Servant leadership has long been positioned as the gold standard of leadership.

Coined by Robert K. Greenleaf, the idea is simple on the surface: The leader exists to serve others first, and through that service, organizations perform better.

At its best, servant leadership is about:


  • Elevating people

  • Removing obstacles

  • Creating the conditions for others to succeed

  • Prioritizing long-term growth over short-term wins


It sounds straightforward. Almost obvious.

But here’s where it breaks down in practice.

Not all “service” is created equal.

The Question Most Leaders Skip

Servant leadership is often discussed as a how. How do you support your team? How do you empower others?

But rarely do we pause on the more important question:

What—and who—are you actually serving?

Because every leader serves something. Always.

The problem is that many leaders—often unintentionally—serve the wrong things.

When Service Gets Misaligned

A leader can appear supportive, responsive, even generous—and still not be practicing true servant leadership.

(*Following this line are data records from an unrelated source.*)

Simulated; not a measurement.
{"formula": "BaNbO3", "space_group": "Pm-3m", "property": "surface energy and work function", "of": {"face": "(1 1 1)", "terminations": ["Nb, with BaO3 at 1.18 Å beneath it as cut", "BaO3, with Nb at 1.18 Å beneath it as cut"]}, "method": {"name": "r²SCAN on a slab", "program": "dft", "known_error": "In our r²SCAN tests, work functions were 0.2 eV too low on average and up to 0.7 (37 faces of 16 crystals), and five elements' mean surface energies within 21% of measurement; compounds' are untested."}, "notes": ["The surface stress is rough: in our test on one face of a metal, it went from 0.8 to 1.9 N/m with the mesh and the thickness.", "The cut breaks 20.6 Ba–O (2.90 Å) and 10.3 Nb–O (2.05 Å) bonds per nm², for the two new faces together.", "The slab's two sides differ, so its energy and stress are their means, and any pair of numbers is in the order of the terminations.", "The slab is bare and stoichiometric. A learned potential (PET-OMat) chose its cut and starting positions, from which r²SCAN relaxed it, with its middle held. A reconstruction may have been missed, and no other thickness was tried."], "structure": {"cell": {"a": 4.1}, "sites": [["Ba", "1a", 0, 0, 0], ["Nb", "1b", 0.5, 0.5, 0.5], ["O", "3c", 0, 0.5, 0.5]], "relaxed_in": "r²SCAN", "starting_structure": "a calculated one from the Materials Project", "slab": {"atoms": 30, "thickness_A": 14.2, "surface_cell": {"a": 5.8, "b": 5.8, "gamma": 60.0}}}, "values": {"mean_surface_energy_J_per_m2": 1.73, "work_function_eV": [4.01, 2.03], "mean_tensile_surface_stress_averaged_over_directions_N_per_m": -1.6, "outer_atoms_move_out_from_slab_middle_A": [{"Nb": -0.34}, {"Ba": 0.13, "O": -0.12}]}, "ground_state": {"method": "r²SCAN", "program": "dft", "energy_above_hull_meV_per_atom": 0, "magnetic_order": "none"}, "notes_on_the_results": {"notes": ["Another cut of this face gives 1.6 J/m²."]}, "run_times": {"this_property": ["The learned potential PET-OMat, first guess at the structure, which DFT may not use (5 atoms): 10 s on 4 vCPUs (AMD EPYC).", "The learned potential PET-OMat, screening and relaxations of candidate slabs, 3 runs (at most 112 atoms): from 34 s (1 face) to 2.5 min (7 faces) on 16 vCPUs (AMD EPYC), summing to 3.6 min.", "r²SCAN relaxation in a fixed cell, 5 runs (cell with vacuum): from 42 s (20 atoms, 81 k-points, 4 steps) to 14 min (60 atoms, 28 k-points, 10 steps) on 16 vCPUs, summing to 20 min.", "r²SCAN single point, 6 runs: from 15 s (20 atoms, 196 k-points, cell with vacuum) to 2.7 min (60 atoms, 60 k-points, cell with vacuum) on 16 vCPUs (AMD EPYC), summing to 5.9 min.", "r²SCAN single point, 3 runs (5 atoms): from 26 s (2,800 k-points) to 43 s (3,220 k-points) on 4 vCPUs, summing to 1.7 min.", "Together these used 8.1 vCPU-hours.", "These runs were for 5 cuts of its faces together."]}}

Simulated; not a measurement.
{"formula": "CoIr4", "space_group": "R-3m", "property": "magnetic ground state among collinear orders", "method": {"name": "r²SCAN", "program": "dft", "known_error": "On metals of V to Ni other than oxides and halides in our tests, it told rightly whether a magnet has a net moment or is an antiferromagnet in 82 of 96, made strong magnets' net moments 14% too large on average, and gave moments to 13 of 22 that have no magnetic order. Its competing phases and elements may have used any of our builds. Put on one zero, their energies agreed within 0.13 meV per atom in nine of ten, but about one magnetic run in fifty ended in another state."}, "notes": ["The moments are spins alone, and a site's is that within a sphere whose radius is about 0.4 of its atom's shortest bond.", "A label such as Ir1 counts that element's sites, in the structure's order.", "The values with spin–orbit coupling rest on a further run, with no atom moved and the spins started along c. All the others leave it out.", "Moments that are too large can reverse the polarisation's sign, as they do in iron.", "Another structure of this formula, one from Alexandria in space group I4/m, lies 19 meV per atom below the crystal.", "r²SCAN puts the magnetic metals Cr, Fe and Co too low in energy beside many of their compounds, so one that has been made can seem unstable, most of all where that element is among its competing phases.", "In our tests r²SCAN made most magnetic metals' net moments too large, a few by over half. A weak moment can be several times too large, and even a large one may not be real."], "caution": "Some of these results are doubtful; see the notes after them.", "structure": {"cell": {"a": 2.696, "c": 32.542}, "sites": [["Co", "3a", 0, 0, 0], ["Ir", "6c", 0, 0, 0.2007], ["Ir", "6c", 0, 0, 0.3969]], "relaxed_in": "r²SCAN", "starting_structure": "a calculated one from the Alexandria database"}, "values": {"magnetic_order": "ferromagnetic", "kind_of_order_is_decided_in_this_method": true, "net_moment_μB_per_formula_unit": 2.14, "magnetisation_T": 0.37, "site_moments_μB": {"Co": 1.99, "Ir1": -0.06, "Ir2": 0.19}, "spin_polarisation_at_fermi_level_percent": -18, "with_spin_orbit": {"sizes_of_spin_moments_μB": {"Co": 1.97, "Ir": 0.11}, "net_spin_moment_μB_per_formula_unit": 2.05}, "without_it_on_the_same_k_points": {"sizes_of_spin_moments_μB": {"Co": 1.98, "Ir": {"from": 0.06, "to": 0.17}}, "net_spin_moment_μB_per_formula_unit": 2.1}, "list_of_orders": [{"order": "parallel spins", "energy_meV_per_magnetic_atom": 0}, {"order": "spins opposed in none of the Co–Co pairs at 2.70 Å and all at 10.95 Å", "energy_meV_per_magnetic_atom": 1.1}, {"order": "spins opposed in 1/3 of the Co–Co pairs at 2.70 Å and 5/6 at 10.95 Å", "energy_meV_per_magnetic_atom": 82}, {"order": "spins opposed in 1/3 of the Co–Co pairs at 2.70 Å and 1/6 at 10.95 Å", "energy_meV_per_magnetic_atom": 85}]}, "ground_state": {"method": "r²SCAN", "program": "dft", "energy_above_hull_meV_per_atom": 26}, "notes_on_the_results": {"notes": ["By their coarse meshes of k-points, the list's energies can be several meV off.", "The polarisation is averaged over about 0.1 eV, and is negative since it favours the minority spin.", "This is the lowest state found from eight collinear starts. The list's distances and energies, per Co, are from rougher runs with fewer k-points, on the structure relaxed from parallel spins. With the two compared states relaxed and with the full k-points, the best other state lies 8.9 meV per Co higher. The list leaves out further states, from +129 up."]}}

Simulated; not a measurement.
{"formula": "Ga2O3", "space_group": "C2/m", "property": "spin–orbit splittings at the band edges", "method": {"name": "r²SCAN with spin–orbit coupling", "program": "dft", "known_error": "In our tests on 11 semiconductors with no atom heavier than tellurium, r²SCAN's split-off energies were typically 5% under the measured ones (in Carrier and Wei, arXiv:cond-mat/0403409), while its gaps are usually too narrow, and its spin splittings have had only one test against measurement (Sakano et al., arXiv:1205.3005)."}, "notes": ["The bands, and so the gap, were made self-consistent with spin–orbit coupling, with no atom moved.", "The crystal has an inversion, which with time reversal keeps every level twofold, so no band's spins are split.", "Coordinates of k are in the reciprocal axes of the conventional cell.", "The remaining notes are on the crystal's structure and ground state.", "The gap in r²SCAN is typically 20 to 30% too narrow, by our tests."], "structure": {"cell": {"a": 12.257, "b": 3.039, "c": 5.808, "beta": 103.8}, "sites": [["Ga", "4i", 0.0905, 0, 0.2948], ["Ga", "4i", 0.3413, 0, 0.1855], ["O", "4i", 0.1642, 0, 0.6091], ["O", "4i", 0.1733, 0, 0.0635], ["O", "4i", 0.4963, 0, 0.7562]], "relaxed_in": "r²SCAN", "starting_structure": "a measured one from the Crystallography Open Database"}, "values": {"r²SCAN_gap_without_the_coupling_eV": 3.02, "r²SCAN_gap_with_the_coupling_eV": 3.02, "valence_top_at": "near k = (0.99, 0.09, −0.5)", "conduction_bottom_at": "Γ", "valence_spin_splitting_meV": 0, "valence_spin_splitting_coefficient_α_eV_Å": 0, "conduction_spin_splitting_meV": 0, "conduction_spin_splitting_coefficient_α_eV_Å": 0}, "measured": ["The measured band gap is 4.85 eV, at an unstated temperature, taken here to be of the form with space group C2/m (quoted by Barbosa et al., arXiv:1908.09569, 2019).", "Another published value of the band gap is 4.55 eV, at room temperature, by reflection electron energy loss spectroscopy, on a homoepitaxial film, taken here to be of the form with space group C2/m (Wakabayashi et al., Applied Physics Letters, 2018).", "A measured gap includes the effects of vibrations and of spin–orbit coupling, which usually narrow it, and an optical one is lower again by the exciton's binding. Where the gap is indirect, a value that isn't said to be direct or indirect may be the lowest direct gap.", "Measured: band gap 4.6 eV (beta, monoclinic, powder, 300 K, diffuse reflectance).", "Measured: band gap 4.7 eV (β, approximate).", "Measured: band gap 4.8 eV (β, 298 K)."], "ground_state": {"method": "r²SCAN", "program": "dft", "energy_above_hull_meV_per_atom": 0, "magnetic_order": "none"}, "notes_on_the_results": {"notes": ["Without the coupling, neither edge is a threefold level that lies clear of the other bands, so no split-off energy is given."]}, "run_times": {"this_property": ["r²SCAN+SOC single point with band energies (10 atoms, 96 k-points, with a search for the band edges): 43 s on 16 vCPUs (AMD EPYC)."]}}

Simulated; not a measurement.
{"formula": "CrRhTaO6", "space_group": "P4_2nm", "property": "plasma frequency and Fermi velocity", "method": {"name": "r²SCAN+U (U = 1 eV on Cr)", "program": "The DFT code and BoltzTraP2 26.3.1", "known_error": "In our tests on 28 metals, its plasma frequencies missed the measured ones by 13% in the median and were mostly too high, most of all in the magnets Fe and FeSn, at 1.7 and 2.6 times the measured."}, "notes": ["BoltzTraP2 interpolated the bands from 256 irreducible k-points. The sums over the Fermi surface are at 300 K, without spin–orbit coupling. The plasma frequency is Drude's, unscreened. All electrons are taken to have one mean free path λ, which isn't calculated. Correlations that make electrons heavier are left out.", "These figures depend on the U, and this method can leave a real Mott insulator metallic.", "These are the figures of the magnetic order that is given, and can change much with that order.", "The remaining notes are on the crystal's structure and ground state.", "The magnetic orders were compared without spin–orbit coupling, which is strong on Rh, and can change which is lowest.", "r²SCAN+U can choose the wrong magnetic order, or give one to a crystal that really has none."], "caution": "Some of these results are doubtful; see the notes after them.", "values": {"plasma_frequency_eV": 0.34, "rms_fermi_velocity_1e5_m_per_s": 0.97, "resistivity_times_mean_free_path_1e-16_ohm_m2": 472, "lowest_plasma_frequency_eV": 0.29, "highest_plasma_frequency_eV": 0.36, "resistivity_times_mean_free_path_along_best_axis_1e-16_ohm_m2": 427, "resistivity_times_mean_free_path_along_worst_axis_1e-16_ohm_m2": 601, "spin_polarisation_of_current_percent": 100}, "structure": {"cell": {"a": 4.608, "c": 9.058}, "sites": [["Cr", "2a", 0, 0, 0], ["Rh", "2a", 0, 0, 0.3349], ["Ta", "2a", 0, 0, 0.6646], ["O", "4c", 0.194, 0.194, 0.1652], ["O", "4c", 0.1962, 0.1962, 0.8338], ["O", "4c", 0.2021, 0.2021, 0.5051]], "relaxed_in": "r²SCAN+U (U = 1 eV on Cr)", "starting_structure": "a calculated one from the Alexandria database"}, "ground_state": {"method": "r²SCAN+U", "program": "dft", "energy_above_hull_meV_per_atom": 38, "magnetic_order": "ferrimagnetic"}, "notes_on_the_results": {"notes": ["The plasma frequency is 0.36 eV in the ab plane and 0.29 along c, with a root mean square of 0.34.", "The resistivity times λ is 427 × 10⁻¹⁶ Ω m² in the ab plane and 601 along c, with a harmonic mean of 472.", "The mean plasma frequency is 0.34 eV for the majority spin and 0.00 eV for the minority spin, which add in squares. In these sums the two spins have 0.05 and 0.00 states per eV and atom. With one relaxation time, the current's spin polarisation is 100%, in favour of the majority spin.", "In this method it has few carriers, whose number rests on a slight overlap of the bands, so these figures are only rough.", "The remaining notes are on the crystal's structure and ground state.", "The crystal comes out as a metal with its U, which suits insulators: a U favours moments, and an order of charges or orbitals that would open a gap can be missed."]}, "run_times": {"this_property": ["r²SCAN+U single point with band energies, 5 runs (18 atoms, 512 k-points, spin-polarised): from 30 s (bands at 50 k-points) to 83 s (bands at 320 k-points) on 16 vCPUs (AMD EPYC), summing to 4.7 min.", "BoltzTraP2, band interpolation and Boltzmann transport, 3 runs (18 atoms, 4 bands): from 2 s (50 irreducible k-points) to 3 s (256 irreducible k-points) on 4 vCPUs (Intel Xeon), summing to 7 s.", "Together these used 76 vCPU-minutes."]}}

Here are a few common misalignments:

Serving Ego Disguised as Leadership

Decisions are framed as “what’s best for the team,” but are driven by visibility, recognition, or control.

Serving Short-Term Profit Over Long-Term Value

Metrics improve this quarter, but at the cost of employee trust, customer loyalty, or product integrity.

Serving Investors at the Expense of Everyone Else

Stakeholder pressure becomes the only compass, crowding out responsibility to employees, customers, and community.

Serving Harmony Over Truth

Avoiding difficult conversations in the name of “support” ultimately stunts growth and accountability.

In each case, the leader is still serving—but not in a way that builds something sustainable.

True Servant Leadership Is Anchored in Alignment

Authentic servant leadership requires clarity of priority.

A disciplined hierarchy of service often looks like this:


  1. Mission and Purpose – Why the organization exists

  2. People – Employees and customers who carry and experience that mission

  3. Standards – Ethics, quality, and long-term integrity

  4. Outcomes – Performance, growth, and returns


When this order flips, leadership starts to drift.

And people feel it immediately.

The Tension Is Real—And Necessary

Let’s be clear: this is not idealistic leadership.

You will face trade-offs:


  • Performance vs. development

  • Speed vs. quality

  • Profit vs. principle


Servant leadership does not remove these tensions.

It forces you to navigate them consciously.

That’s the difference.

A Simple Test

If you’re unsure what you’re truly serving, ask yourself:


  • When pressure rises, what do I protect first?

  • Who benefits most from my hardest decisions?

  • What am I unwilling to compromise, even if it costs me?


Your answers reveal your real leadership model—not your stated one.

What a True Servant Leader Really Is

A servant leader is not someone who pleases everyone. Not someone who avoids authority. Not someone who simply “puts people first” without structure.

A true servant leader is someone who:


  • Anchors decisions in purpose, not personal gain

  • Develops people while holding a high bar

  • Protects what matters most when it’s hardest to do so

  • Understands that service without clarity is not leadership—it’s drift


Servant leadership is not about being selfless. It’s about being intentional about what deserves your service.

Because once that is clear, everything else—your decisions, your culture, your impact—follows.

Reflection Questions


  • What am I truly serving in my role today?

  • When pressure rises, what do I protect first?

  • Who benefits most from my hardest decisions?

  • Where might my “service” be unintentionally misaligned?

  • What would need to change for my leadership to better reflect my stated values?